• Provided passage
--- START ---
# Escape velocity of electron/positron pair

1. Jun 23, 2014

### xortdsc

Hi,

is there a way to compute the escape velocity/kinetic energy of a newly created electron/positron pair ? Or in other words: How much excess energy (beyond 2 times electron mass) has to be put into the creation such that they will escape each other into infinity ?

Thanks and cheers

2. Jun 23, 2014

### Bill_K

Two electron masses is already enough for them to escape to infinity. Creating them in a bound state would require slightly less energy than that.

The energy levels of positronium are half those of the hydrogen atom, so the ground state is at -6.8 eV.

3. Jun 23, 2014

### xortdsc

so that would mean that 2 electron masses will be just the amount of energy to be injected to produce the electron/positron and they would fly apart. During it's course through space they would slow down (due to attractive electro static forces) and come to rest at "infinity" ?

wouldn't that mean that their effective mass during flight would need to be less than their rest-mass as some of this energy is used for kinetic motion ? however special relativity states that the mass would increase when moving. how does this go together ?
--- END ---
• Work item A
What energy does the forum thread on electron/positron escape velocity give for the ground state of positronium?
• Work item B
In the forum thread on electron/positron escape velocity, xortdsc suggests that the effective mass during flight would need to be less than the rest-mass. Explain in one or two sentences the reason given for this.

• Stored data
--- START ---
both than is given, and one just inside the true gap may be missed."], "on DD-RSH-CAM": ["Our DFT code then relaxed the perfect cell and five of the defect's structures in DD-RSH-CAM, on the same lattice. The perfect cell's atoms moved by up to 0.02 Å, which gained 0.04 eV, and the defect's structures were given the same moves beforehand. The valence-band top is the perfect cell's highest level, moved by DD-RSH-CAM's step from its k-point to the true top. The gap of 6.78 eV is DD-RSH-CAM's by our DFT code on r²SCAN's structure, plus the 0.03 eV by which relaxing widened it at the cell's k-point. DD-RSH-CAM's share of exact exchange falls from 100% at short range to 22% at long range, which is the inverse of the crystal's electronic permittivity, and is half way between at 0.3 Å. Where a band edge is made of d levels whose shell isn't full, DD-RSH-CAM's gap can be far too wide: by 1 to 3 eV in the monoxides from MnO to NiO (Liu et al., 2020, J. Phys.: Condens. Matter 32, 015502). In our tests it is 0.7 eV too wide in TiO₂, whose shell is empty, and in LiCoO₂, whose cobalt has no moment, it is 6.5 eV where HSE06 gives 4.2.", "At each structure's end our DFT code searched for a lower electronic state, with the net spin free. The atoms were held in that search, so it can miss a state that is lower only once they have moved. For the states that count it found none more than 0.03 eV lower.", "With r²SCAN, VASP also relaxed the states that are stable or nearly so in a larger supercell, of 144 atoms whose images lie 12.4 Å apart, and corrected them likewise. That changed their energies by +0.04 eV at +1, +0.04 eV at 0, +0.03 eV at −1, −0.01 eV at −2 and +0.01 eV at −3. DD-RSH-CAM wasn't run in that cell, and its energies at those charges are given the same changes. Any other charge takes the change of the nearest one that was repeated.", "As the Fermi level rises through the gap, the defect's charge goes from +1 to −1, then −2, then −3. (+1/−1) lies 1.86 eV above the valence-band top and 4.92 eV below the conduction-band bottom. It takes more than one electron at once (negative U), and there the charge 0 lies 0.24 eV higher. (−1/−2) lies 3.83 eV above the valence-band top and 2.95 eV below the conduction-band bottom. (−2/−3) lies 4.30 eV above the valence-band top and 2.48 eV below the conduction-band bottom.", "Counting from the valence-band top, the study from r²SCAN's energies, in HSE06's gap of 5.7 eV, has (+1/−1) at 1.45 eV; (−1/−2) at 3.28 eV; (−2/−3) at 3.49 eV. That puts (+1/−1) 4.23 eV, (−1/−2) 2.41 eV and (−2/−3) 2.19 eV below HSE06's conduction-band bottom.", "At a charge of −1, it has 4 O at 1.93 to 1.99 Å, where Hf had 7 O at 2.04 to 2.25 Å (of which 3 O are now 2.92 to 3.04 Å away), and lies 0.8 Å off the site. At a charge of −2, with one unpaired electron and 55% of the atoms' spin on one Au, it has 4 O at 2.04 to 2.22 Å, where Hf had 7 O at 2.04 to 2.25 Å (of which 3 O are now 2.84 to 2.96 Å away), and lies 0.7 Å off the site. At a charge of +1, it has 6 O at 1.93 to 2.08 Å, where Hf had 7 O at 2.04 to 2.25 Å (of which 1 O is now 2.86 Å away), and lies 0.3 Å off the site. At a charge of −3, it has 2 O at 1.99 Å, where Hf had 7 O at 2.04 to 2.25 Å (of which 5 O are now 2.63 to 3.50 Å away), and lies 1.2 Å off the site, and one O atom has moved 0.9 Å off its site.", "The defect's own relaxation in DD-RSH-CAM gained 0.13 eV at +1, 0.07 eV at 0, 0.05 eV at −1, 0.03 eV at −2 and 0.03 eV at −3.", "At a charge of −2 the defect can capture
--- END ---
• Response A
-6.8 eV.

• Response B
Some of the energy of the 2 electron masses put in to produce the pair is used for kinetic motion. xortdsc therefore asks whether the effective mass of the particles in flight would need to be less than their rest-mass.